As I wrote most of the above on the Monday morning commute, I thought about that latter part of the day before. We got back to the flat at around 5pm, the sun was still high in the sky and the flat just wasn’t the place to spend the rest of the day, so we went out across the mud east of the pier following the near fully ebbed tide. The contrast between our 2pm and our 5pm couldn’t be more stark. We moved quickly through the heaving multitude along the seafront at Southend and out onto the mud flats.

That strip we call a promenade was heaving with people of all types colours and ages; groups, couples, gangs, gaggles and everything in between. We crossed the sand without stopping, hit the foreshore mud that had been churned by thousands of feet from the time the tide turned ... mostly children’s from the myriad impressions.

In front of us for two miles shimmering mud, rills of rapid runoff water, that for maybe centuries, maybe only decades have cut channels in the hard packed silt of the less well walked mud. In places these rills and streams form micro confluences; that in turn, turn into rapid and quite powerful runoff streams that could snatch an unwary person legs from beneath them ... not lethal by any means to an adult, however you would likely wear the abrasions from the encounter for some time.  The heat haze and the mist of evaporate blend the horizon into a mirage of blurred blue and blue grey, a mix of streams, huge inch deep silver blue tidal pools, and wavy ripples in the undisturbed silt. Among all this, the reason a fall in a tidal pool or stream would leave you looking like you’ve been mauled ... Cockles, Oysters and Mussels (I deliberately tried to avoided Alive Alive Oh here), beds like green and black islands strewn across a strange sea where we are giants. The molluscs are what provide the hard structure and stop you sinking too far ... around the corner heading north a bit to the Broom Way, you would only venture onto the mud with an experienced guide unless you could levitate.

On that seemingly far horizon were ill defined specs that could have been birds at two hundred metres remove or people at 2000 metres remove, floating in and out of the eye. We knew they were people, because when the heat haze settles or the objects move in a certain way, an indeterminate grey dot changes to red and white, or green and black, the colours of clothes.
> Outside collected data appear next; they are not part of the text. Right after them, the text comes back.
{"compound": "LaFe11Sc", "space_group": "C2/m", "method": "ML-r2SCAN", "energy of the lowest-lying plasmon [eV]": 10.1}
{"compound": "FeCoRhZn", "space_group": "F-43m", "method": "ML-r2SCAN", "energy of the lowest-lying plasmon [eV]": 13.7}
{"compound": "Ba3AlGa3Sn2", "space_group": "P-62m", "method": "ML-r2SCAN", "energy of the lowest-lying plasmon [eV]": 11.1}
{"compound": "CeIrSiN", "space_group": "P4/nmm", "method": "ML-r2SCAN", "energy of the lowest-lying plasmon [eV]": 16.1}
{"compound": "LaCuAl2Cr", "space_group": "I4mm", "method": "ML-r2SCAN", "energy of the lowest-lying plasmon [eV]": 13.6}
{"compound": "LaGa3Zn2", "space_group": "P6/mmm", "method": "ML-r2SCAN", "energy of the lowest-lying plasmon [eV]": 13.3}
{"compound": "ScAg2Ga2", "space_group": "P1", "method": "ML-r2SCAN", "energy of the lowest-lying plasmon [eV]": 12.3}
{"compound": "Ba4La2SiRh2", "space_group": "R3m", "method": "ML-r2SCAN", "energy of the lowest-lying plasmon [eV]": 8.6}
{"compound": "CuNiTe2", "space_group": "P-1", "method": "ML-r2SCAN", "energy of the lowest-lying plasmon [eV]": 17.3}
{"compound": "AgRuCo2", "space_group": "P4/mmm", "method": "ML-r2SCAN", "energy of the lowest-lying plasmon [eV]": 10.9}
{"compound": "Y2RuZnGe2", "space_group": "Pmc21", "method": "ML-r2SCAN", "energy of the lowest-lying plasmon [eV]": 15.7}
{"compound": "CoNiGa3", "space_group": "P4mm", "method": "ML-r2SCAN", "energy of the lowest-lying plasmon [eV]": 15.9}
{"compound": "ScBaCu2", "space_group": "I4/mmm", "method": "ML-r2SCAN", "energy of the lowest-lying plasmon [eV]": 9.8}
{"compound": "Sb2RuSi4", "space_group": "Cmcm", "method": "ML-r2SCAN", "energy of the lowest-lying plasmon [eV]": 18.5}
{"compound": "Ni3Rh4Ge", "space_group": "P4/mmm", "method": "ML-r2SCAN", "energy of the lowest-lying plasmon [eV]": 19.3}
{"compound": "Ca2LaAsN", "space_group": "P6/mmm", "method": "ML-r²SCAN+rVV10", "energy of the lowest-lying plasmon [eV]": 8.3}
Estimates, from a fitted model

# ML-estimated bandgap [eV]; ML-estimated formation enthalpy [eV/atom]; ML-estimated thermal conductivity [W/(cm K)]; ML-estimated optical dielectric constant
HoZnB₅O₁₀: 6.9, -2.85, 0.057, 3.01
Sn₂EuInSe₅: 1.2, -0.90, 0.0056, 11.3
Rb₀.₉₅LiMnCu₀.₀₅S₂: 2.8, -1.34, 0.0140, 4.20
KSmMo₂O₈ [No. 62]: 3.8, -2.53, 0.0240, 3.66
Cd₆H₂O₅: 2.0, -1.05, 0.0286, 5.6
AgLa(CO3)2: 4.4, -2.01, 0.0119, 3.18
La₁.₇Bi₀.₃S₃: 1.9, -2.10, 0.0089, 8.1
Ca₃PH₃: 2.3, -0.88, 0.0359, 5.7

A fitted model's guesses for known or invented materials (not simulated directly).

We ran ML-r2SCAN+rVV10 on orthorhombic KSnPS5 (No. 55) (remark: without LO-TO splitting) and found that its ω_max(Γ) is 595 cm^-1. When triclinic C26H38N4NiO4 (No. 2) is calculated with ML-r2SCAN+rVV10 (remark: without LO-TO splitting), the ω_max(Γ) is 3264 cm^-1. When triclinic ScV(PO4)2F2 (No. 2) is calculated with ML-r2SCAN+U (remark: without LO-TO splitting), the ω_max(Γ) is 1172 cm^-1. We ran ML-DFT-r2SCAN on monoclinic Li6Ge2PbO9 (No. 12) (remark: without LO-TO splitting) and found that its ω_max(Γ) is 703 cm^-1.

Whether the wanderers were bait diggers or those that followed the tide from first ebb to neap and turn, we won’t know, we turned west half way up the pier to go under it following one of the widest tidal ebb pools, where we discovered the power of hundreds of thousands of gallons of the remaining water running off the foreshore mud in tiny streams. Trying like Ping the duck to catch up with the main body of water before the tide turned back and swamped the mud again.

All this before us, almost as empty as the fields on the north bank of the River Roach, quietly empty two miles and bit north. However, from the promenade came the distant rattle and hum of the small amusement park, coupled with the screams and woops of the easily pleased, and the over loud noise of amusement arcades, trying to draw in mugs to play Penny Falls (nowadays Ten Penny falls), and slots, and time critical Shoot Em Ups, desiring a pound a play or replay depending on your previous skill or luck.
That stream of concrete, block paving and tarmac populated by the easily thrilled band ... the locus of attention of the most, while the few search for “far other worlds and other seas”.

Be wary of arrogance Finch be wary of judging the throng, wish instead they had yours and Amanda’s eyes.